Concurrent programming, Course examination 12.12.2008

Write in each answer sheet your name, signature, student id, course name and page number.

1. [11 p] Critical section. 
   1. What is the critical section problem?
   2. When would it be good to solve the problem with disabling interrupts and when not?
   3. When would it be good to solve the problem with a lock variable and busy-wait and when not?
   4. When would it be good to solve the problem with a semaphore and when not?
   5. When would it be good to solve the problem with a monitor and when not?
   6. When would it be good to solve the problem with Ricart Agrawala token-passing algorithm and when not?
       
2. [11 p] Deadlocks. System S has five resources: large memory blocks A (2 units) needed for data processing, data base B (1 unit), data base C (1 unit), printers D (2 units) and keyboard focus E (1 unit). Each resource can be used only one process at a time.
   
   System S has four processes, P1-P4. P1 has one unit each of resources A, C and D. P2 has one unit each of resources A and B. P3 has one unit of resource D. P4 has no resources reserved for it currently.
   
   To advance now, P1 needs one unit each of resourecs B and E, P2 needs one unit each of resources C and E, P3 needs one unit of resource E, and P4 needs one unit each of resources A, C and E.
   
   
   1. What is a deadlock? What does it mean that the system is not deadlocked?
   2. When can a system be deadlocked?
   3. Is the system S deadlocked or not?
   4. How would one check deadlock existance using Dijkstra's Deadlock Detection Algorithm (DDA)? It uses arrays A (allocation matrix) and Q (request matrix) as well as vectors R (all resources), V (free resources) and W (working vector).
   5. How can one prevent deadlock from appearing in advance (in general and specifically in this case)?
       
3. [11 p] Bees and bear. Friendly bees (N bees) are feeding a trapped bear by collecting honey for it.
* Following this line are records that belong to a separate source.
Calculated properties

manganese nickel oxide (MnNi2O3) (space group #71); PBE+U; a-axis length 3.039 Å; unit-cell edge length b 4.308 Å; cell parameter along the c axis 9.142 Å
magnesium lutetium oxide (MgLu2O4) (space group #139); DFT-PBEsol; a-axis length 3.731 Å; cell parameter along the c axis 11.49 Å; ρ 9.102 g/cm³; mean nearest-neighbour distance 1.996 Å
zirconium tantalum silicide (ZrTa3Si4) (space group #25); DFT-PBEsol; a-axis length 3.379 Å; unit-cell edge length b 7.913 Å; cell parameter along the c axis 4.831 Å; ρ 9.596 g/cm³; mean nearest-neighbour distance 2.645 Å
cubic CsSnBr3 (space group Pm-3m); DFT-PBEsol; a-axis length 5.782 Å; ρ 4.220 g/cm³; mean nearest-neighbour distance 3.131 Å; shortest Cs–X distance (X in the first shell) 4.089 Å; maximum first-shell bond length around cesium 4.089 Å; vs measured: a = 5.785 Å (cubic perovskite, powder XRD)
ordered Ta0.75Nb0.25C (space group #12), uniaxial [010] strain of -0.8%; DFT-r2SCAN; a-axis length 10.51 Å; unit-cell edge length b 3.135 Å; cell parameter along the c axis 5.489 Å; ρ 12.76 g/cm³; mean nearest-neighbour distance 2.226 Å; shortest Ta–X distance (X in the first shell) 2.220 Å
In6PAs5 (space group #156); DFT-r2SCAN; a-axis length 4.296 Å; cell parameter along the c axis 21.04 Å; ρ 5.407 g/cm³; mean nearest-neighbour distance 2.621 Å; shortest P–X distance (X in the first shell) 2.563 Å; maximum first-shell bond length around phosphorus 2.603 Å
intermetallic AuAg7 (space group #25); DFT-PBEsol; a-axis length 2.846 Å; unit-cell edge length b 4.712 Å; cell parameter along the c axis 9.956 Å; ρ 11.84 g/cm³; mean nearest-neighbour distance 2.846 Å
intermetallic IrIn2 (space group #70), +1.6% (010) biaxial strain; DFT-PBE; a-axis length 5.495 Å; unit-cell edge length b 9.814 Å; cell parameter along the c axis 18.58 Å; ρ 11.19 g/cm³; mean nearest-neighbour distance 2.790 Å; shortest Ir–X distance (X in the first shell) 2.747 Å
ordered Zr0.5Ti0.5SnS4 (space group #10); PBE+D3(BJ); a-axis length 6.328 Å; unit-cell edge length b 3.585 Å; cell parameter along the c axis 11.30 Å; ρ 4.102 g/cm³; mean nearest-neighbour distance 2.512 Å; lattice parameter β (conventional cell) 91.60 degrees
NaYbSe2 (space group R-3m), -3% uniaxial strain along [1-100]; DFT-PBE; a-axis length 3.995 Å; cell parameter along the c axis 21.16 Å; ρ 5.922 g/cm³; mean nearest-neighbour distance 2.854 Å; shortest Yb–X distance (X in the first shell) 2.805 Å; maximum first-shell bond length around ytterbium 2.835 Å; vs measured: unstrained NaYbSe2 (R-3m): a = 4.057 Å (single crystal, 298 K, single-crystal X-ray diffraction)
ordered Cd0.5Hg0.5S (space group #156); DFT-PBEsol; a-axis length 4.150 Å; cell parameter along the c axis 6.750 Å; ρ 6.220 g/cm³; mean nearest-neighbour distance 2.534 Å; shortest S–X distance (X in the first shell) 2.528 Å; maximum first-shell bond length around sulfur 2.552 Å
Ti2TaNbW4 (space group P2/m), +0.75% uniaxial strain along [100]; DFT-PBEsol; a-axis length 2.791 Å; unit-cell edge length b 8.945 Å; cell parameter along the c axis 5.242 Å; ρ 14.23 g/cm³; mean nearest-neighbour distance 2.727 Å; shortest Ti–X distance (X in the first shell) 2.738 Å
Ag2SiTeO6 (space group #146), +1.2% (0001) biaxial strain; DFT (LDA); a-axis length 5.027 Å; cell parameter along the c axis 16.38 Å; ρ 6.494 g/cm³; mean nearest-neighbour distance 1.922 Å; shortest Si–X distance (X in the first shell) 1.793 Å; maximum first-shell bond length around silicon 1.821 Å
ordered In0.625Ga0.375Te (space group #5); DFT-PBEsol; a-axis length 11.57 Å; unit-cell edge length b 6.961 Å; cell parameter along the c axis 11.66 Å; ρ 6.380 g/cm³; mean nearest-neighbour distance 2.808 Å; lattice parameter β (conventional cell) 90.28 degrees
TaSF2 (space group P4/mmm), -1% biaxial strain in the (001) plane; DFT-PBEsol; a-axis length 4.010 Å; cell parameter along the c axis 4.671 Å; ρ 5.550 g/cm³; mean nearest-neighbour distance 2.088 Å; shortest S–X distance (X in the first shell) 2.336 Å; maximum first-shell bond length around sulfur 2.336 Å
potassium iron sulfide (KFe2S6) (space group #227), at 4 gigapascals; DFT-PBE (remark: not the ground state); a-axis length 11.11 Å; ρ 3.326 g/cm³; mean nearest-neighbour distance 2.329 Å; shortest Fe–X distance (X in the first shell) 2.233 Å; maximum first-shell bond length around iron 2.233 Å; change in cell volume -8.240 %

The life of the trapped bear is just eating and sleeping. The bees collect honey and carry it to a pot, filling the pot one portion each bee pot at a time. When the pot is full (H portions of honey), the last bee to deposit honey wakes up the bear to eat. The bees pause filling the pot until the pot is empty again. Once the bear is finished eating the pot empty, it allows the bees to deposit honey again and goes to sleep.
   
   Give the synchronization solution for filling up the pot and emptying it with a monitor. So, the monitor contains only the synchronization problem solution - collecting honey, depositing in into the pot, and emptying the pot happens outside the monitor. Present he code for bees (N processes), the bear and the monitor. Explain verbally which situations demand mutual exclusion and/or synchronization and how those problems are solved in your solution. Make the required assumptions concerning the monitor features and write them down.
    
4. [11 p] Look at the attached Ricart-Agrawala Algorithm 10.3.
   1. What is the meaning of the algorithm? What is the meaning of Main and Receive processes? What are they needed for? Could one combine them into one process? How or why not?
   2. What is the meaning of the set requested and how is it updated? What is the meaning of the set granted and how is it updated?
   3. Assume that three processes (p1, p2 and p3) want to get into critical section all at the same time. The critical section was last reserved for p1 at time 550, for p2 at time 7700, and for p3 at time 33. The system has no other processes. Show, how and in which order processes p1, p2 and p3 will get into critical section. Especially show all related messages (sender, receiver, message type, message contents) and how they are responded to.